▶ _PROBLEM_
Across the records, count every line that includes "moments" and give the number by itself.

___

S 1.945 -7.848 17.427
S 0.012 -4.485 17.427
In -1.939 -16.814 19.088
In -0.001 -13.455 19.072
In -3.88 -13.442 19.07
In -5.82 -10.08 19.088
In -1.927 -10.087 19.068
In 1.952 -10.086 19.092
In 0.004 -6.724 19.075
S -3.879 -15.671 20.246
S -1.939 -12.326 20.249
S 1.928 -12.334 20.246
S -3.864 -8.973 20.243
S 0.001 -15.694 20.256
S 0.007 -8.963 20.255
S 1.939 -5.599 20.253
S -3.88 -17.932 22.891
S -1.973 -14.598 23.277
S 1.952 -14.537 23.272
S -3.88 -11.175 23.276
S 0.026 -11.229 23.273
S -1.968 -7.854 23.259
S 1.959 -7.864 23.264
Zn 0.011 -15.692 23.759
Zn -1.939 -12.343 23.761
Zn -0.004 -8.97 23.761
Zn 1.948 -5.609 23.76
Zn -3.896 -15.875 23.867
Zn 2.104 -12.234 23.861
Zn -4.028 -8.87 23.859

One Zn vacancy (In28S56Zn13, charge -1, atomic moments summing to 0.7 μB), loosely relaxed in r2SCAN+rVV10:
97
Lattice="-7.7659 -6.7254 0 1.9415 -10.0881 0 1.9415 -3.3627 24.7791" pbc="T T T"
Zn -3.921 -11.256 1.098
Zn 0.009 -11.15 1.095
Zn -1.894 -7.897 1.105
Zn -5.784 -7.742 1.102
Zn -3.932 -4.556 1.098
Zn 0.052 -4.487 1.103
S -5.839 -12.448 1.442
S -1.926 -12.338 1.534
S 0.104 -8.896 1.467
S -1.935 -5.612 1.529
S -5.952 -5.506 1.466
S 0.025 -2.217 1.541
S -3.891 -8.989 1.553
S -5.831 -14.573 4.494
S -3.892 -11.212 4.517
S -0.007 -11.209 4.518
S -1.944 -7.852 4.521
S -5.823 -7.845 4.516
S -3.884 -4.489 4.516
S 0.002 -4.486 4.514
In -3.9 -13.461 5.681
In -5.833 -10.086 5.701
In -1.95 -10.091 5.706
In 1.938 -10.077 5.682
In -3.888 -6.727 5.705
In 0.004 -6.732 5.687
In -1.946 -3.365 5.698
S -3.891 -15.691 7.335
S -5.831 -12.327 7.332
S -1.952 -12.335 7.329
S -3.892 -8.965 7.339
S -0.008 -8.969 7.334
S -1.947 -5.605 7.332
S -0.011 -2.234 7.33
In -3.887 -15.699 9.715
In -5.829 -12.337 9.713
In -1.944 -12.336 9.711
In -3.884 -8.973 9.719
In -0.005 -8.974 9.715
In -1.945 -5.612 9.712
In -0.005 -2.249 9.71
S -1.946 -14.576 10.846
S -3.889 -11.216 10.848
S -0.007 -11.215 10.847
S -5.832 -7.854 10.847
S 1.934 -7.853 10.848
S -0.006 -4.488 10.847
S -1.946 -7.849 10.851
S -3.876 -15.687 13.918
S -5.82 -12.325 13.91
S -1.935 -12.323 13.911
S 1.949 -12.321 13.918
S -3.879 -8.96 13.92
S 0.004 -8.957 13.911
S -1.934 -5.595 13.909
In -1.934 -14.563 15.049
In -3.881 -11.205 15.048
In 0.001 -11.198 15.048
In -3.88 -17.925 15.06
In -1.938 -7.834 15.05
In 1.944 -7.838 15.052
In 0.004 -4.477 15.051
S -3.877 -17.932 17.437
S -1.933 -14.575 17.425
S -3.879 -11.207 17.426
S 0.011 -11.205 17.424
S -1.936 -7.84 17.428
S 1.944 -7.848 17.43
S 0.011 -4.485 17.429
In -1.941 -16.814 19.08
In -0.007 -13.453 19.052
In -3.88 -13.437 19.056
In -5.822 -10.077 19.078
In -1.925 -10.089 19.053
In 1.951 -10.086 19.082
In 0.004 -6.723 19.067
S -3.881 -15.664 20.235
S 0 -15.689 20.247
S -1.941 -12.325 20.243
S 1.919 -12.337 20.23
S -3.86 -8.975 20.231
S 0.005 -8.963 20.249
S 1.941 -5.596 20.247
S -3.895 -17.93 22.875
S -1.97 -14.601 23.309
S 1.967 -14.534 23.305
S -3.871 -11.16 23.299
S 0.026 -11.23 23.296
S 1.953 -7.863 23.291
S -1.976 -7.847 23.276
Zn 0.02 -15.686 23.757
Zn -1.943 -12.337 23.762
Zn -0.021 -8.966 23.752
Zn 1.969 -5.607 23.765
Zn -3.905 -15.881 23.854
Zn 2.101 -12.221 23.873
Zn -4.054 -8.846 23.87

One In vacancy (In27S56Zn14, charge -3), loosely relaxed in r2SCAN+rVV10:
97
Lattice="-7.7659 -6.7254 0 1.9415 -10.0881 0 1.9415 -3.3627 24.7791" pbc="T T T"
Zn -3.894 -11.212 1.104
Zn -1.917 -7.857 1.144
Zn -3.931 -4.51 1.14
Zn -0.019 -4.439 1.156
S -5.842 -12.388 1.435
S -1.897 -12.308 1.441
S 0.067 -9.011 1.428
S -3.941 -8.938 1.441
S -5.916 -5.649 1.428
S -0.009 -2.15 1.418
S -1.953 -5.604 1.597
Zn -0.023 -11.211 2.242
Zn -5.826 -7.856 2.246
Zn -5.837 -14.555 2.251
S -3.895 -11.204 4.512
S 0.051 -11.16 4.545
S -5.898 -7.802 4.548
S -1.983 -7.832 4.481
S 0.001 -4.512 4.481
S -3.862 -4.45 4.485
S -5.828 -14.64 4.555
In -3.908 -13.481 5.665
In -1.915 -10.074 5.657
In -5.863 -10.045 5.662
In 0 -6.782 5.673
In -3.95 -6.694 5.671
In -1.904 -3.308 5.671
S -3.908 -15.689 7.249
S -0.006 -2.205 7.246
S -5.838 -12.315 7.294
S -1.956 -12.323 7.292
S -3.889 -8.957 7.29
S -0.008 -8.974 7.253
S -1.947 -5.59 7.292
In -3.842 -15.68 9.588
In -0.022 -8.958 9.59
In 0.007 -2.285 9.583
In -5.822 -12.357 9.664
In -1.908 -12.328 9.662
In -3.891 -8.958 9.66
In -1.93 -5.61 9.662
S -1.922 -14.564 10.823
S -3.877 -11.215 10.797
S 0.026 -11.202 10.787
S 1.949 -7.873 10.783
S -5.839 -7.843 10.781
S -1.955 -7.845 10.824
S 0.009 -4.501 10.825
S -3.866 -15.698 13.865
S -5.811 -12.329 13.876
S -1.931 -12.33 13.868
S 1.957 -12.33 13.871
S -3.873 -8.972 13.875
S 0.014 -8.968 13.855
S -1.925 -5.603 13.871
In -3.872 -17.933 15.006
In -1.931 -14.572 14.995
In -3.871 -11.212 15.011
In 0.01 -11.205 14.994
In 1.951 -7.854 14.993
In -1.926 -7.847 14.994
In 0.009 -4.48 15.007
S -3.872 -17.949 17.391
S -1.926 -14.578 17.377
S -3.874 -11.21 17.396
S 0.013 -11.212 17.378
S -1.924 -7.856 17.377
S 1.951 -7.857 17.378
S 0.023 -4.488 17.392
In -1.944 -16.817 19.028
In 0.016 -13.464 19.031
In -3.867 -13.447 19.033
In -1.926 -10.095 19.039
In 1.952 -10.085 19.034
In 0 -6.73 19.036
In -5.814 -10.093 19.086
S -3.881 -15.677 20.212
S -0.012 -15.707 20.212
S -1.916 -12.34 20.213
S 1.932 -12.32 20.21
S -3.858 -8.96 20.21
S 0.008 -8.968 20.228
S 1.945 -5.629 20.21
S -3.917 -11.186 22.948
S -3.905 -17.973 22.955
S 1.971 -14.565 22.954
S -1.952 -14.575 23.352

Relaxed structures: Co5Pd3

In Co5Pd3, every Pd atom was replaced by Mn, Fe, Cu or Ag. Each began in the structure of Co5Pd3, and the atoms and the lattice relaxed within its symmetry.

Co5Cu3 (Pmm2), spin-polarized, relaxed in PBEsol (VASP):
{"group": "Pmm2", "cell": {"a": 2.444, "b": 8.085, "c": 4.354}, "sites": [["Co", "1b", 0, 0.5, 0.3196], ["Co", "1c", 0.5, 0, 0.1964], ["Co", "1d", 0.5, 0.5, 0.8193], ["Co", "2h", 0.5, 0.2577, 0.4916], ["Cu", "1a", 0, 0, 0.6876], ["Cu", "2g", 0, 0.2501, 0.9969]]}

Co5Ag3 (Pmm2), held on the lattice of Co5Pd3, spin-polarized, relaxed in PBEsol (VASP):
{"group": "Pmm2", "cell": {"a": 2.598, "b": 8.357, "c": 4.472}, "sites": [["Ag", "1a", 0, 0, 0.6597], ["Ag", "2g", 0, 0.2553, 0.0062], ["Co", "1b", 0, 0.5, 0.3428], ["Co", "1c", 0.5, 0, 0.1779], ["Co", "1d", 0.5, 0.5, 0.8123], ["Co", "2h", 0.5, 0.2703, 0.4975]]}

O 8.067 0.964 4.597
O 6.326 3.718 4.57
O 11.418 6.394 4.551
O 4.925 6.554 4.604
Zn 4.708 4.629 5.219
Zn 11.194 4.552 5.247
Zn 9.771 7.189 5.166
Zn 6.529 7.624 5.242
Zn 6.432 1.885 5.253
Zn 7.831 4.752 5.297
Zn 12.929 7.45 5.275
Zn 9.418 2.137 5.368
Zn 3.531 0.902 5.874
O 9.611 7.47 7.137
O 6.447 1.903 7.196
O 4.782 4.657 7.164
O 7.964 4.686 7.231
O 11.218 4.666 7.196
O 6.369 7.429 7.231
O 12.803 7.435 7.212
O 9.542 1.912 7.296
O 3.357 1.84 7.553
Zn 1.563 0.981 7.876
Zn 6.37 3.739 7.942
Zn 3.194 3.755 7.915
Zn 9.594 3.79 7.923
Zn 4.779 6.496 7.911
Zn 8.003 6.546 7.917
Zn 11.212 6.504 7.932
Zn 7.991 0.919 7.957
Zn 5.021 0.895 8.078
N 8 0.937 9.942
N 1.586 0.957 9.9
N 3.202 3.751 9.924
N 9.61 3.752 9.91
N 4.798 6.507 9.914
N 8.028 6.522 9.916
N 11.235 6.506 9.938
N 4.861 0.918 10.012
N 6.397 3.721 9.95
Ga 3.226 1.872 10.336
Ga 9.608 1.889 10.372
Ga 11.224 4.647 10.432
Ga 8.005 4.667 10.432
Ga 6.406 7.445 10.387

Ga in place of one O atom (Ga10N9O26Zn27, charge -3), loosely relaxed in r2SCAN:
72
Lattice="9.6343 0 0 4.8171 8.3435 0 0 0 10.4616" pbc="T T T"
Ga 11.237 4.62 0.017
Ga 9.628 7.411 0.031
Ga 12.831 7.403 0.021
Ga 6.419 1.838 0.055
Ga 4.804 4.638 0.06
Ga 8.046 4.64 0.055
O 3.37 1.923 1.702
O 9.412 1.934 1.707
O 6.396 7.303 1.788
O 11.234 4.589 1.946
O 6.397 1.831 1.975
O 4.789 4.63 1.981
O 8.059 4.652 1.984
O 9.608 7.418 1.962
O 12.818 7.394 1.953
Zn 1.533 0.982 2.058
Zn 6.426 3.707 2.626
Zn 11.201 6.446 2.64
Zn 4.719 0.945 2.718
Zn 8.049 0.921 2.667
Zn 3.181 3.586 2.726
Zn 9.653 3.605 2.713
Zn 4.834 6.511 2.672
Zn 7.962 6.536 2.704
Ga 1.821 1.156 4.265
O 7.939 0.85 4.593
O 5.054 0.897 4.628
O 6.478 3.743 4.569
O 3.34 3.86 4.646
O 11.156 6.403 4.577
O 4.781 6.49 4.603
O 7.928 6.523 4.648
O 9.586 3.599 4.662
Zn 11.234 4.521 5.232
Zn 12.761 7.337 5.228
Zn 9.574 7.417 5.245
Zn 6.517 1.943 5.295
Zn 4.937 4.699 5.298
Zn 8.075 4.68 5.268
Zn 9.547 1.661 5.405
Zn 6.291 7.543 5.41
Zn 3.52 1.951 5.468
O 6.447 1.894 7.24
O 4.874 4.64 7.245
O 8.002 4.633 7.227
O 11.243 4.637 7.197
O 9.65 7.391 7.213
O 12.806 7.38 7.195
O 3.323 1.905 7.44
O 9.578 1.856 7.374
O 6.409 7.374 7.379
Zn 1.64 0.95 7.85
Zn 4.918 0.865 7.941
Zn 7.971 0.858 7.931
Zn 3.227 3.806 7.928
Zn 9.627 3.757 7.891
Zn 4.757 6.475 7.945
Zn 8.061 6.466 7.933
Zn 6.441 3.716 8.01
Zn 11.222 6.456 7.956
N 4.863 0.892 9.915
N 7.981 0.89 9.91
N 9.63 3.747 9.887
N 3.214 3.756 9.908
N 4.782 6.472 9.934
N 8.049 6.473 9.93
N 1.6 0.934 9.955
N 6.425 3.708 10.014
N 11.228 6.477 9.965
Ga 3.268 1.881 10.29
Ga 9.57 1.881 10.286
Ga 6.417 7.375 10.347

Ga in place of one O atom (Ga10N9O26Zn27, charge +2, atomic moments summing to 0.6 μB), relaxed in r2SCAN:
72
Lattice="9.6343 0 0 4.8171 8.3435 0 0 0 10.4616" pbc="T T T"
Ga 9.635 1.854 0.018
Ga 4.817 4.618 0.023
Ga 8.016 4.634 0.007
Ga 11.253 4.637 0.003
Ga 6.424 7.381 0.031
Ga 12.842 7.386 0.028
Ga 3.251 1.881 0.064
Ga 6.382 1.879 0.073
O 4.813 4.617 1.947
O 8.016 4.634 1.936
O 11.248 4.634 1.933
O 9.63 7.403 1.93
O 3.247 1.868 1.968
O 6.384 1.867 1.978
O 9.635 1.851 1.965
O 6.429 7.371 1.952
O 12.832 7.372 1.954
Zn 1.645 0.898 2.537
Zn 7.99 0.899 2.542
Zn 9.632 3.739 2.575
Zn 4.812 6.462 2.628
Zn 8.047 6.472 2.644
Zn 11.214 6.472 2.642
Zn 4.813 0.892 2.66
Zn 3.208 3.716 2.651
Zn 6.417 3.718 2.65
O 1.688 0.903 4.482
O 7.968 0.904 4.495
O 9.63 3.725 4.546
O 4.823 0.9 4.595
O 3.204 3.71 4.589
O 6.428 3.708 4.588
O 4.817 6.469 4.576
O 8.054 6.46 4.592
O 11.207 6.457 4.59
Zn 9.651 1.854 4.824
Zn 6.459 7.381 5.147
Zn 12.806 7.37 5.142
Zn 3.234 1.856 5.222
Zn 6.413 1.855 5.222
Zn 4.818 4.617 5.25
Zn 8.021 4.615 5.274
Zn 11.243 4.612 5.274
Zn 9.632 7.414 5.29
Ga 9.617 0.474 6.797
O 3.244 1.872 7.181
O 6.387 1.88 7.181
O 4.809 4.612 7.197
O 8.027 4.632 7.224
O 11.224 4.628 7.226
O 9.631 7.418 7.238
O 6.316 7.515 7.198
O 12.943 7.504 7.193
Zn 4.827 0.931 7.945
Zn 3.211 3.713 7.947
Zn 6.404 3.722 7.949
Zn 8.036 6.481 7.94
Zn 11.24 6.494 7.934
Zn 9.623 3.825 8.005
Zn 4.811 6.338 8.029
Zn 1.95 0.943 8.176
Zn 7.759 1.062 8.179
N 4.817 0.928 9.941
N 3.214 3.707 9.94
N 6.421 3.705 9.944
N 8.024 6.487 9.926
N 11.245 6.488 9.923
N 9.636 3.701 9.964
N 4.815 6.476 9.974
N 1.628 0.92 10.057
N 8.004 0.923 10.07
Ga 9.635 7.414 10.455

Ga in place of one O atom (Ga10N9O26Zn27, charge -2, atomic moments summing to 0.7 μB), loosely relaxed in r2SCAN:
72
Lattice="9.6343 0 0 4.8171 8.3435 0 0 0 10.4616" pbc="T T T"
Ga 8.041 4.64 0.041
Ga 11.243 4.629 0.017
Ga 9.641 7.409 0.019
Ga 12.844 7.408 0.023
Ga 6.425 1.839 0.053
Ga 4.807 4.641 0.062
O 3.389 1.934 1.736
O 9.443 1.939 1.715
O 6.417 7.297 1.786
Zn 1.589 0.985 2.026
O 6.419 1.831 1.981
O 4.791 4.64 1.991
O 8.048 4.643 1.967
O 11.245 4.608 1.951
O 9.634 7.413 1.954
O 12.849 7.411 1.962
Zn 6.426 3.709 2.625
Zn 11.236 6.466 2.636
Zn 4.765 0.928 2.674
Zn 8.077 0.935 2.668
Zn 3.184 3.619 2.703
Zn 9.65 3.627 2.681
Zn 4.858 6.52 2.679
Zn 7.988 6.52 2.669
Ga 1.62 1.053 4.269
O 4.905 0.918 4.617
O 7.963 0.912 4.611
O 3.286 3.731 4.647
O 6.425 3.712 4.572
O 9.572 3.736 4.62
O 4.834 6.474 4.623
O 8.027 6.47 4.609
O 11.253 6.456 4.575
Zn 11.236 4.58 5.229
Zn 9.638 7.39 5.238
Zn 6.437 1.899 5.285
Zn 4.867 4.658 5.29
Zn 7.998 4.658 5.286
Zn 12.854 7.394 5.25
Zn 9.479 1.907 5.445
Zn 6.448 7.421 5.427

___

▶ _YOUR SOLUTION_
3